## The problem
A complete, exact copy of the data is the required answer.

## Data shown
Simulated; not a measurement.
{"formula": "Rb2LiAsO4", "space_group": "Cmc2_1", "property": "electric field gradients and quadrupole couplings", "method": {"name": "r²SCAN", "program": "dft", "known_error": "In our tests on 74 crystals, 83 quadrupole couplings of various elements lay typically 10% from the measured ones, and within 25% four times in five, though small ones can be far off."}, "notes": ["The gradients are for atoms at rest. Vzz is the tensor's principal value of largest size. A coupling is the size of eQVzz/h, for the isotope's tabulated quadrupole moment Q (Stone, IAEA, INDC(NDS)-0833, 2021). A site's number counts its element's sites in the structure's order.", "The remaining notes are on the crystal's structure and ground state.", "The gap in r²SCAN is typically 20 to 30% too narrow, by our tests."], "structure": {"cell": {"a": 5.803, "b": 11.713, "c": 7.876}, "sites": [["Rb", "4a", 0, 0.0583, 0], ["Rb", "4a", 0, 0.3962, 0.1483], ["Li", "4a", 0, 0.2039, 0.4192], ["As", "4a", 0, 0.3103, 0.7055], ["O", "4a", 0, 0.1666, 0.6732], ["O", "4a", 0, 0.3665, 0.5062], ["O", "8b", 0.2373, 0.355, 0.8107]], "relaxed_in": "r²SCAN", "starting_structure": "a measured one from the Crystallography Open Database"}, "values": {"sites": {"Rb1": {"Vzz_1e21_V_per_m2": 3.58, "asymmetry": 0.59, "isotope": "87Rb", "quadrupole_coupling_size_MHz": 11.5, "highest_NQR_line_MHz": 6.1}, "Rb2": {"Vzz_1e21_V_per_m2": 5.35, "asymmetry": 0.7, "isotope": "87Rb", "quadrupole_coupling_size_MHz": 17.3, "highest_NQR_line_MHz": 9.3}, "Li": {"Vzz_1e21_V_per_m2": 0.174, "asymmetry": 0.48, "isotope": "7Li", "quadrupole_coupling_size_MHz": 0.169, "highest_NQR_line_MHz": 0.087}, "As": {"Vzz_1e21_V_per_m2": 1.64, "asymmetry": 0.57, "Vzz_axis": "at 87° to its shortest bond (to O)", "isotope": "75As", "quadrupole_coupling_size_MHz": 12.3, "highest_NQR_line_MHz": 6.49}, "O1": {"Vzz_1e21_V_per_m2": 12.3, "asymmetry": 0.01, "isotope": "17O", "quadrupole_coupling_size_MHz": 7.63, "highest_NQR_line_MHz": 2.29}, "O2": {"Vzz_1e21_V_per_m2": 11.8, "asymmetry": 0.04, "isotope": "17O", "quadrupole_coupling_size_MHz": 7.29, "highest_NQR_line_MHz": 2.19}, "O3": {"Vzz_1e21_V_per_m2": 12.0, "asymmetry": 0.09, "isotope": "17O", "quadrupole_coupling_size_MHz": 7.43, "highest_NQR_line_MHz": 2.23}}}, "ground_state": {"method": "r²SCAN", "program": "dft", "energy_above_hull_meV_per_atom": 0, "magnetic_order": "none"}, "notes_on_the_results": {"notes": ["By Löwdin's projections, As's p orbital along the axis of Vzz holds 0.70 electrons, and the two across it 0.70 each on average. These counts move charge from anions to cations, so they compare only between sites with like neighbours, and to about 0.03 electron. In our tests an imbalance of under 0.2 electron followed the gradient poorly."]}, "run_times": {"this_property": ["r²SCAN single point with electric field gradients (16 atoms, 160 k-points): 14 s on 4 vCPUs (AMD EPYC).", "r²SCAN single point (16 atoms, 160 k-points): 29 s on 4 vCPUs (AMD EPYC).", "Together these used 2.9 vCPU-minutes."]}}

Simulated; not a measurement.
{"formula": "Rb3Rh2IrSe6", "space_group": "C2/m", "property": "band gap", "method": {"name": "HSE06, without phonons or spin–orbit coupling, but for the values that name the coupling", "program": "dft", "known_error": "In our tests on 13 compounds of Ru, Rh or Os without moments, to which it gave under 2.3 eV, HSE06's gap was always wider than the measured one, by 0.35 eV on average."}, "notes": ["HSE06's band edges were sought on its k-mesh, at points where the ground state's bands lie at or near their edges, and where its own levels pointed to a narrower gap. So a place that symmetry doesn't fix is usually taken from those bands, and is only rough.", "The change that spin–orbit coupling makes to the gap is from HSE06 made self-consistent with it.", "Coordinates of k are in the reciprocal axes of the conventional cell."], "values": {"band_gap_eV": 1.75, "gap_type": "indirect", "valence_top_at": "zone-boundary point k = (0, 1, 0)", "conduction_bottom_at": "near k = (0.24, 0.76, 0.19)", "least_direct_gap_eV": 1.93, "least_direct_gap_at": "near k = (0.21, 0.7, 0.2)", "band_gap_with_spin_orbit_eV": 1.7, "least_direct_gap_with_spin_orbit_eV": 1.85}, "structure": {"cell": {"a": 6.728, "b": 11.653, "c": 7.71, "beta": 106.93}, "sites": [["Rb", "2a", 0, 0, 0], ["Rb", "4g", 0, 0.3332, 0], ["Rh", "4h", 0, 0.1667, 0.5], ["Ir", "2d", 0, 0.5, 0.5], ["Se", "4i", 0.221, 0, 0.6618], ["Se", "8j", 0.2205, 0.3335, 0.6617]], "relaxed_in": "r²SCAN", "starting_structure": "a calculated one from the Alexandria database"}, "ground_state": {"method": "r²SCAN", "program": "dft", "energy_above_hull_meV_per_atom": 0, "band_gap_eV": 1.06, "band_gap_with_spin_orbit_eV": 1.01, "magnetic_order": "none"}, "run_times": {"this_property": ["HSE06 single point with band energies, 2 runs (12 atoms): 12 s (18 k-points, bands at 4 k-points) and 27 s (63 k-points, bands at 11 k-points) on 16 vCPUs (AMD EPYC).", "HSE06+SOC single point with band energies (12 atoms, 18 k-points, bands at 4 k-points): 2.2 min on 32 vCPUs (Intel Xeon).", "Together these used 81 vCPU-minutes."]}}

## Finished task
Simulated; not a measurement.
{"formula": "Rb2LiAsO4", "space_group": "Cmc2_1", "property": "electric field gradients and quadrupole couplings", "method": {"name": "r²SCAN", "program": "dft", "known_error": "In our tests on 74 crystals, 83 quadrupole couplings of various elements lay typically 10% from the measured ones, and within 25% four times in five, though small ones can be far off."}, "notes": ["The gradients are for atoms at rest. Vzz is the tensor's principal value of largest size. A coupling is the size of eQVzz/h, for the isotope's tabulated quadrupole moment Q (Stone, IAEA, INDC(NDS)-0833, 2021). A site's number counts its element's sites in the structure's order.", "The remaining notes are on the crystal's structure and ground state.", "The gap in r²SCAN is typically 20 to 30% too narrow, by our tests."], "structure": {"cell": {"a": 5.803, "b": 11.713, "c": 7.876}, "sites": [["Rb", "4a", 0, 0.0583, 0], ["Rb", "4a", 0, 0.3962, 0.1483], ["Li", "4a", 0, 0.2039, 0.4192], ["As", "4a", 0, 0.3103, 0.7055], ["O", "4a", 0, 0.1666, 0.6732], ["O", "4a", 0, 0.3665, 0.5062], ["O", "8b", 0.2373, 0.355, 0.8107]], "relaxed_in": "r²SCAN", "starting_structure": "a measured one from the Crystallography Open Database"}, "values": {"sites": {"Rb1": {"Vzz_1e21_V_per_m2": 3.58, "asymmetry": 0.59, "isotope": "87Rb", "quadrupole_coupling_size_MHz": 11.5, "highest_NQR_line_MHz": 6.1}, "Rb2": {"Vzz_1e21_V_per_m2": 5.35, "asymmetry": 0.7, "isotope": "87Rb", "quadrupole_coupling_size_MHz": 17.3, "highest_NQR_line_MHz": 9.3}, "Li": {"Vzz_1e21_V_per_m2": 0.174, "asymmetry": 0.48, "isotope": "7Li", "quadrupole_coupling_size_MHz": 0.169, "highest_NQR_line_MHz": 0.087}, "As": {"Vzz_1e21_V_per_m2": 1.64, "asymmetry": 0.57, "Vzz_axis": "at 87° to its shortest bond (to O)", "isotope": "75As", "quadrupole_coupling_size_MHz": 12.3, "highest_NQR_line_MHz": 6.49}, "O1": {"Vzz_1e21_V_per_m2": 12.3, "asymmetry": 0.01, "isotope": "17O", "quadrupole_coupling_size_MHz": 7.63, "highest_NQR_line_MHz": 2.29}, "O2": {"Vzz_1e21_V_per_m2": 11.8, "asymmetry": 0.04, "isotope": "17O", "quadrupole_coupling_size_MHz": 7.29, "highest_NQR_line_MHz": 2.19}, "O3": {"Vzz_1e21_V_per_m2": 12.0, "asymmetry": 0.09, "isotope": "17O", "quadrupole_coupling_size_MHz": 7.43, "highest_NQR_line_MHz": 2.23}}}, "ground_state": {"method": "r²SCAN", "program": "dft", "energy_above_hull_meV_per_atom": 0, "magnetic_order": "none"}, "notes_on_the_results": {"notes": ["By Löwdin's projections, As's p orbital along the axis of Vzz holds 0.70 electrons, and the two across it 0.70 each on average. These counts move charge from anions to cations, so they compare only between sites with like neighbours, and to about 0.03 electron. In our tests an imbalance of under 0.2 electron followed the gradient poorly."]}, "run_times": {"this_property": ["r²SCAN single point with electric field gradients (16 atoms, 160 k-points): 14 s on 4 vCPUs (AMD EPYC).", "r²SCAN single point (16 atoms, 160 k-points): 29 s on 4 vCPUs (AMD EPYC).", "Together these used 2.9 vCPU-minutes."]}}

Simulated; not a measurement.
{"formula": "Rb3Rh2IrSe6", "space_group": "C2/m", "property": "band gap", "method": {"name": "HSE06, without phonons or spin–orbit coupling, but for the values that name the coupling", "program": "dft", "known_error": "In our tests on 13 compounds of Ru, Rh or Os without moments, to which it gave under 2.3 eV, HSE06's gap was always wider than the measured one, by 0.35 eV on average."}, "notes": ["HSE06's band edges were sought on its k-mesh, at points where the ground state's bands lie at or near their edges, and where its own levels pointed to a narrower gap. So a place that symmetry doesn't fix is usually taken from those bands, and is only rough.", "The change that spin–orbit coupling makes to the gap is from HSE06 made self-consistent with it.", "Coordinates of k are in the reciprocal axes of the conventional cell."], "values": {"band_gap_eV": 1.75, "gap_type": "indirect", "valence_top_at": "zone-boundary point k = (0, 1, 0)", "conduction_bottom_at": "near k = (0.24, 0.76, 0.19)", "least_direct_gap_eV": 1.93, "least_direct_gap_at": "near k = (0.21, 0.7, 0.2)", "band_gap_with_spin_orbit_eV": 1.7, "least_direct_gap_with_spin_orbit_eV": 1.85}, "structure": {"cell": {"a": 6.728, "b": 11.653, "c": 7.71, "beta": 106.93}, "sites": [["Rb", "2a", 0, 0, 0], ["Rb", "4g", 0, 0.3332, 0], ["Rh", "4h", 0, 0.1667, 0.5], ["Ir", "2d", 0, 0.5, 0.5], ["Se", "4i", 0.221, 0, 0.6618], ["Se", "8j", 0.2205, 0.3335, 0.6617]], "relaxed_in": "r²SCAN", "starting_structure": "a calculated one from the Alexandria database"}, "ground_state": {"method": "r²SCAN", "program": "dft", "energy_above_hull_meV_per_atom": 0, "band_gap_eV": 1.06, "band_gap_with_spin_orbit_eV": 1.01, "magnetic_order": "none"}, "run_times": {"this_property": ["HSE06 single point with band energies, 2 runs (12 atoms): 12 s (18 k-points, bands at 4 k-points) and 27 s (63 k-points, bands at 11 k-points) on 16 vCPUs (AMD EPYC).", "HSE06+SOC single point with band energies (12 atoms, 18 k-points, bands at 4 k-points): 2.2 min on 32 vCPUs (Intel Xeon).", "Together these used 81 vCPU-minutes."]}}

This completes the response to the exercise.